I've done the coding for the transition to the new framework architecture for Jabber, and I'm now testing it, trying to run down all the code paths, checking my TODO list, seeing what happens when I disconnect the network. Also got a bit of documentation to sift through and correct, which I'm doing right now.
I also want to once again look into the possibility of adding Jabber functionality to xml.rpc, since I don't need a connection reference any more. (I forgot to list this as another good reason to transition to this architecture.)
It's looking good; failure is still a bad thing, as some messages may get dropped on the floor, but I don't think I need to nursemaid the connection any more. Perhaps most importently, it feels significantly more reliable. So like I said, this should be the beginnings of production quality code. (This is a benefit to me being on the @Home network; I had to handle bad network connections early, I couldn't just brush the problem under the carpet.) I wish my IM client would restore connections so transparently for me!

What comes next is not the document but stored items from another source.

crystal & theory & remark & valence offset (film less substrate) [eV] \\
\hline
hexagonal InGaO3(0001) grown on tetragonal strontium orthotitanate (001) & ML-r2SCAN+rVV10 with HSE06 band edges & - & -2.05 \\
rhombohedral boron(01-12) grown on cubic rubidium hexachloroplatinate (111) & ML-r2SCAN+rVV10 with HSE06 band edges & - & 1.87 \\
cubic chromium nitride (100) grown on tetragonal barium tungstate (101) & ML-r2SCAN+rVV10 with HSE06 band edges & - & 3.57 \\
cubic rubidium chloride (100) grown on cubic aluminum arsenide (110) & ML-r2SCAN+rVV10 with HSE06 band edges & - & -2.80 \\
trigonal germanium dioxide (10-10) grown on tetragonal CuBSe2(101) & ML-r2SCAN+rVV10 with HSE06 band edges & - & -3.39 \\
C2/c Li3TaO4(001) on P4/nmm BaHfN2(001) & ML-r2SCAN+rVV10 with HSE06 band edges & - & -2.97 \\
cubic boron arsenide (110) grown on antifluorite magnesium silicide (111) & ML-r2SCAN+rVV10 with HSE06 band edges & - & -0.46 \\
rhombohedral Ga7Te10(01-12) grown on tetragonal AlGaAs2(100) [zincblende (110)] & ML-r2SCAN+rVV10 with HSE06 band edges & - & 0.05 \\
fluorite calcium fluoride (110) grown on trigonal CaCd2As2(0001) & ML-r2SCAN+rVV10 with HSE06 band edges & - & -5.74 \\
antifluorite lithium oxide (111) grown on rhombohedral sodium lutetium sulfide (10-14) & ML-r2SCAN+rVV10 with HSE06 band edges & - & -1.12 \\
chalcopyrite copper aluminum ditelluride (001) grown on cubic gallium arsenide (100) & ML-r2SCAN+rVV10 with HSE06 band edges & - & 0.11 \\
P3121 Te(10-10) on Imma Zn2SnO4(001) [spinel (100)] & ML-r2SCAN+rVV10 with HSE06 band edges & - & 2.09 \\
β-Zr2N2S(0001) grown on PbFCl-type NdSF(001) & ML-r2SCAN+rVV10 with HSE06 band edges & 4f levels left out & 0.81 \\
Pnma LaYO3(110) on R-3m Sr3P2O8(01-12) & ML-r2SCAN+rVV10 with HSE06 band edges & - & 1.35 \\
orthorhombic YCuS2(100) grown on tetragonal Ga2AsP(001) [zincblende (100)] & ML-r2SCAN+rVV10 with HSE06 band edges & - & -1.23 \\
cubic gallium arsenide (110) grown on defect chalcopyrite zinc indium telluride (100) & ML-r2SCAN+rVV10 with HSE06 band edges & - & 0.36 \\
tetragonal praseodymium oxychloride (001) grown on tetragonal potassium tetrachloropalladate(II) (201) & ML-r2SCAN+rVV10 with HSE06 band edges & 4f levels left out & -0.49 \\
R-3 CrCl3(0001) on P4mm BaTiO3(100), fit 2 & ML-r2SCAN+rVV10 with HSE06 band edges & - & -1.52 \\
cubic lithium sulfide (111) grown on cubic barium stannate (100) & ML-r2SCAN+rVV10 with HSE06 band edges & - & 1.11 \\
orthorhombic SrGd2O4(001) grown on rhombohedral bismuth telluride (0001) & ML-r2SCAN+rVV10 with HSE06 band edges & 4f levels left out & -1.15 \\
cubic ScPdSb(110) grown on cubic silicon(100), coincidence cell 4 & ML-r2SCAN+rVV10 with HSE06 band edges & - & 0.61 \\
rock-salt lithium fluoride (100) grown on hexagonal gallium(II) sulfide (0001) & ML-r2SCAN+rVV10 with HSE06 band edges & - & -3.40 \\
orthorhombic thallium iodide (010) grown on tetragonal NaMgAs(001), coincidence cell 2 & ML-r2SCAN+rVV10 with HSE06 band edges & - & -1.16 \\
P212121 Ag2GeO3(001) on P212121 KAs(001) & ML-r2SCAN+rVV10 with HSE06 band edges & - & -1.08 \\
rhombohedral cadmium cyanamide (01-12) grown on tetragonal copper gallium diselenide (110) & ML-r2SCAN+rVV10 with HSE06 band edges & - & -1.20 \\
cubic MgSe2(100) grown on cubic magnesium stannide (110) & ML-r2SCAN+rVV10 with HSE06 band edges & - & -1.52 \\
rhombohedral MgPdF6(01-12) grown on rock-salt thulium nitride (100) & ML-r2SCAN+rVV10 with HSE06 band edges & 4f levels left out & -3.13 \\
cubic barium telluride (100) grown on β-CdUO4(010) & ML-r2SCAN+rVV10 with HSE06 band edges & - & 2.33 \\
tetragonal krypton difluoride (101) grown on hexagonal zinc oxide (10-10) & ML-r2SCAN+rVV10 with HSE06 band edges & - & -1.93 \\
R-3m Bi2Se3(0001) on I4/mmm Ca4Bi2O(001) & ML-r2SCAN+rVV10 with HSE06 band edges & - & -1.46 \\
rhombohedral cadmium chloride (0001) grown on hexagonal gallium nitride (0001)A & ML-r2SCAN+rVV10 with HSE06 band edges & - & -0.83 \\
I-4 Cu2ZnGeTe4(100) on Fd-3m Ca2Nb2O7(110), fit 2 & ML-r2SCAN+rVV10 with HSE06 band edges & - & 1.91 \\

{"compound": "GeON glass (35.1 at.% Ge, 54.5 at.% O and 10.4 at.% N)", "method": "ML-DFT-r2SCAN", "remark": "a learned potential made the glass", "E_form [eV per atom]": -1.82}
{"compound": "LaVO4", "space_group": "Pbcn", "system": "(001) surface, from the bulk band edges", "method": "ML-DFT-HSE06", "ionization energy [eV]": 8.46}
{"compound": "Al0.25Ga0.75As0.875Sb0.125/Al0.75Ga0.25As on GaAs(110)", "method": "ML-HSE06+SOC", "remark": "this method failed a lab check", "Ec(Al0.75Ga0.25As) - Ec(Al0.25Ga0.75As0.875Sb0.125) [eV]": 0.02}
{"compound": "Sc4CS", "space_group": "C2/m", "system": "(31-1) surface", "method": "ML-DFT-r2SCAN", "electron work function [eV]": 3.09}
{"compound": "orthorhombic InGaN2 (010) [wurtzite (10-10)]/tetragonal Si3Ge (112) [diamond structure (110)] interface", "method": "ML-r2SCAN+rVV10 with HSE06 band edges", "Ev(InGaN2) - Ev(Si3Ge) [eV]": -1.35}
{"compound": "CoCd", "space_group": "P4/mmm", "system": "(103) surface", "method": "ML-DFT-r2SCAN", "electron work function [eV]": 4.10}
{"compound": "Ca2InNiTe4Se", "space_group": "I-4m2, No. 119", "method": "ML-r2SCAN+rVV10", "B0 [GPa]": 43.6}
{"compound": "KNO3", "space_group": "Pnma, No. 62", "system": "evaluated at temperature T = 300 K", "method": "ML-DFT-r2SCAN", "κL (isotopically pure) [W/(m·K)]": 0.96}
{"compound": "GdB6 deposited on Ga2AsSb (001)", "method": "ML-DFT-r2SCAN", "areal energy density of the interface [J m-2]": 0.66}
{"compound": "silicon lanthanum titanium oxide glass (La/(Si+La+Ti) = 0.27, Ti/(Si+La+Ti) = 0.06)", "method": "ML-DFT-r2SCAN", "remark": "a learned potential made the glass", "E_form [eV per atom]": -3.16}
{"compound": "Fm-3m Cu(100) on R-3m RbLaSe2(10-14)", "method": "ML-r2SCAN+rVV10", "remark": "this method failed a lab check", "interfacial work of separation [J m-2]": 0.97}
{"compound": "AuSn4", "space_group": "P3_121, No. 152", "system": "neutral gold vacancy, Au-rich chemical potentials", "method": "ML-DFT-r2SCAN", "energy of formation [eV]": 0.99}
{"compound": "La2In2Si", "space_group": "Cmcm, No. 63", "method": "ML-DFT-r2SCAN", "B0 [GPa]": 59}
{"compound": "SrSb2Te4(100) surface", "space_group": "P1, No. 1", "method": "ML-DFT-r2SCAN", "ionization energy [eV]": 5.01}
{"compound": "Be(OH)2(20-1) surface", "space_group": "Cm, No. 8", "method": "ML-DFT-r2SCAN", "surface energy γ [J m-2]": 0.52}
{"compound": "amorphous Ge21Se9Te70", "method": "ML-r2SCAN+rVV10", "remark": "a learned potential made the glass", "mass density ρm [g/cm³]": 5.31}
{"compound": "Fm-3m Al(110) on C2/m Sr2Ru3O10(100)", "method": "ML-r2SCAN+rVV10", "remark": "this method failed a lab check", "interfacial work of separation [J m-2]": 3.74}
{"compound": "Na2Li3Y3F14", "space_group": "P1, No. 1", "method": "ML-DFT-r2SCAN", "hole effective mass mp* [mₑ]": 15.4}
{"compound": "rhombohedral NaBiO3 (0001) covered by tetragonal ZrSiSe (001)", "method": "ML-r2SCAN+rVV10 with HSE06 band edges", "remark": "this method failed a lab check", "Schottky barrier Φn [eV]": 0.18}
{"compound": "F-43m CuI(110) on Cmc21 BaZnF4(010)", "method": "ML-r2SCAN+rVV10 with HSE06 band edges", "Ev(CuI) - Ev(BaZnF4) [eV]": 4.20}
{"compound": "FeRh3O8", "space_group": "Immm", "method": "ML-DFT-r2SCAN", "B0 [GPa]": 237}
{"compound": "MgHfZr2N4", "space_group": "P4/mmm", "method": "ML-DFT-r2SCAN", "rigidity modulus [GPa]": 181}
{"compound": "IrCu5Al6", "space_group": "Cmmm", "method": "ML-DFT-r2SCAN", "ωp [eV]": 5.01}
{"compound": "C10H12BaN2O8S2", "space_group": "P21/c", "method": "ML-r2SCAN+rVV10", "hole effective mass mp* [mₑ]": 9.6}
{"compound": "Ta3Re deposited on a-HfO2", "method": "ML-DFT-r2SCAN", "remark": "a learned potential made the glass; this method failed a lab check", "effective work function of the metal on the dielectric [eV]": 3.76}
{"compound": "La2Mn2N5", "space_group": "I4/mmm", "method": "ML-DFT-r2SCAN", "ωp [eV]": 2.79}
{"compound": "Ag5BiSe4(10-1) surface", "space_group": "C2/m, No. 12", "system": "from the bulk band edges", "method": "ML-DFT-HSE06", "ionization energy [eV]": 5.13}
{"compound": "Ce2Ru3Cu", "space_group": "R-3m, No. 166", "method": "ML-DFT-r2SCAN", "formation energy from the elements [eV per atom]": -0.26}
{"compound": "Hf2MoO4(AsO4)2", "space_group": "Pbcn, No. 60", "method": "ML-DFT-r2SCAN", "remark": "without LO-TO splitting", "highest optical phonon frequency at Γ [1/cm]": 1063}
{"compound": "SrCa4P8(20-1) surface", "space_group": "C2/m, No. 12", "system": "from the bulk band edges", "method": "ML-DFT-r2SCAN", "ionization energy [eV]": 3.66}
{"compound": "UPt2Ga", "space_group": "P6_3/mmc, No. 194", "method": "ML-DFT-r2SCAN", "remark": "without LO-TO splitting", "highest optical phonon frequency at Γ [1/cm]": 188}
{"compound": "VP on ZnTe(001)", "method": "ML-DFT-r2SCAN", "areal energy density of the interface [J m-2]": 1.49}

The only bad news is that the conferencing protocols look to be a disasterous mess right now. A couple of the sample uses of the framework I was hoping to implement are looking mighty iffy. I had hoped to push your news to a group; it looks like you might only get it to a particular account. I was also hoping to implement something for Weblogs.com to easily push the updates out on Jabber, but without a highly configurable conference group (I'd want to make sure only the Weblogs.com thing could post, or it'll get deluged in spam), that won't happen. I can't even find a spec I can code to, let alone a sample implementation to test against. The right answer might even involve programming a module for the Jabber server. (I could do it, but that's a bit more then I'm willing to undertake.) I don't even know that the servers even have the capabilities I'd need right now.